### What you should do
Using the data beneath this instruction, retype only the lines from the one that contains "function 4.8 eV" down to the one that contains "atom 1.358 %", both included, exactly as they appear.

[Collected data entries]

⁂

Calculated properties

* Ca2Ru2O7 [I41/amd, No. 141], Se substitutional on Ru (Se_{Ru}), substitution level 1/8: SevenNet-0 (machine-learned potential) substitution energy 1.1 eV
* Ti2MoAl3 [Cmmm, No. 65], (100) slab, thickness t = 8.1 Å: EAM (force field) surface energy 1.3 J/m2
* ordered Mg0.2Cd0.8Se, (010) film, thickness ≈ 9 Å, indexed as {110} in the underlying cubic cell: PBEsol electron affinity 4.2 eV
* SrMnGe [P4/nmm, No. 129], (100) slab, thickness t = 7.9 Å: HSE12 (remark: doubtful: it includes the strain energy of another functional's geometry) surface energy 1.3 J/m2
* CaB2GeO6 [R-3], Bi substituting for Ge, 1 in 4: HSE06 substitution energy 3.8 eV
* BiSb3Te6 [P21/m, No. 11]: HSE06 theoretical smallest direct gap 0.776 eV; vs experiment: BiSb3Te6 (alloy, R-3m): band gap 0.17 eV (FTIR absorption edge)
* HfFeP [Pnma], (100) surface, 15.5 Å film: r²SCAN+SOC work function 4.8 eV
* Ga2SiTe [I-42d, No. 122], P substitutional on Si (P_{Si}), substitution level 1/8: r²SCAN theoretical widest gap near the Fermi level 0.961 eV, theoretical gap between filled and empty levels 0.000 eV
* Y5Ge3 [P63/mcm]: r²SCAN+rVV10 density of states within about 0.4 eV of the Fermi level 0.526 states/eV per atom
* YVO4 [I41/amd], Ir substituting for V, 16.7% Ir: HSE06 lattice constant a 7.136 Å, lattice constant c 6.325 Å, mean distance from the doped site to its 4 nearest neighbours 1.827 Å, change in volume per atom 1.358 %
* HfPtGe [P31m, No. 157], Co substitutional on Pt (Co_{Pt}), substitution level 1/9: r²SCAN (remark: doubtful: the cells may differ in a second way, such as a distortion that only some of them made, so their differences needn't come from the stated change) lattice constant a 6.660 Å, mean distance from the doped site to its 12 nearest neighbours 2.824 Å
* ordered PbSe0.5Te0.5 [Pm, No. 6], Sb substitutional on Te (Sb_{Te}) (site 2 of 3), substitution level 1/6: r²SCAN (remark: doubtful) substitution energy 1.3 eV
* TbNiBC [P4/nmm], Co substituting for Ni, 1 in 8: r²SCAN density of states within about 0.4 eV of the Fermi level 0.532 states/eV per atom, spin polarisation near the Fermi level -57.83 %, net spin moment of the cell 49.04 μB, largest spin moment on one atom 5.961 μB
* SrCu [R-3m]: HSE06 density of states within about 0.2 eV of the Fermi level 0.479 states/eV per atom
* ordered Cd0.125Zn0.875S0.875Se0.125 [P3m1, No. 156], Sb substitutional on Se (Sb_{Se}), substitution level 1/4: SOGGA (remark: doubtful: the moment doesn't fit the electron count, so bands are partly filled on this k-mesh) net spin moment of the cell 0.571 μB, largest spin moment on one atom 0.131 μB
* V2MnBr6 [C2/m, No. 12], sheet, 2 layers thick: HSE06 (remark: not the ground state) ionization energy 6.4 eV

⁂

### Final answer
* HfFeP [Pnma], (100) surface, 15.5 Å film: r²SCAN+SOC work function 4.8 eV
* Ga2SiTe [I-42d, No. 122], P substitutional on Si (P_{Si}), substitution level 1/8: r²SCAN theoretical widest gap near the Fermi level 0.961 eV, theoretical gap between filled and empty levels 0.000 eV
* Y5Ge3 [P63/mcm]: r²SCAN+rVV10 density of states within about 0.4 eV of the Fermi level 0.526 states/eV per atom
* YVO4 [I41/amd], Ir substituting for V, 16.7% Ir: HSE06 lattice constant a 7.136 Å, lattice constant c 6.325 Å, mean distance from the doped site to its 4 nearest neighbours 1.827 Å, change in volume per atom 1.358 %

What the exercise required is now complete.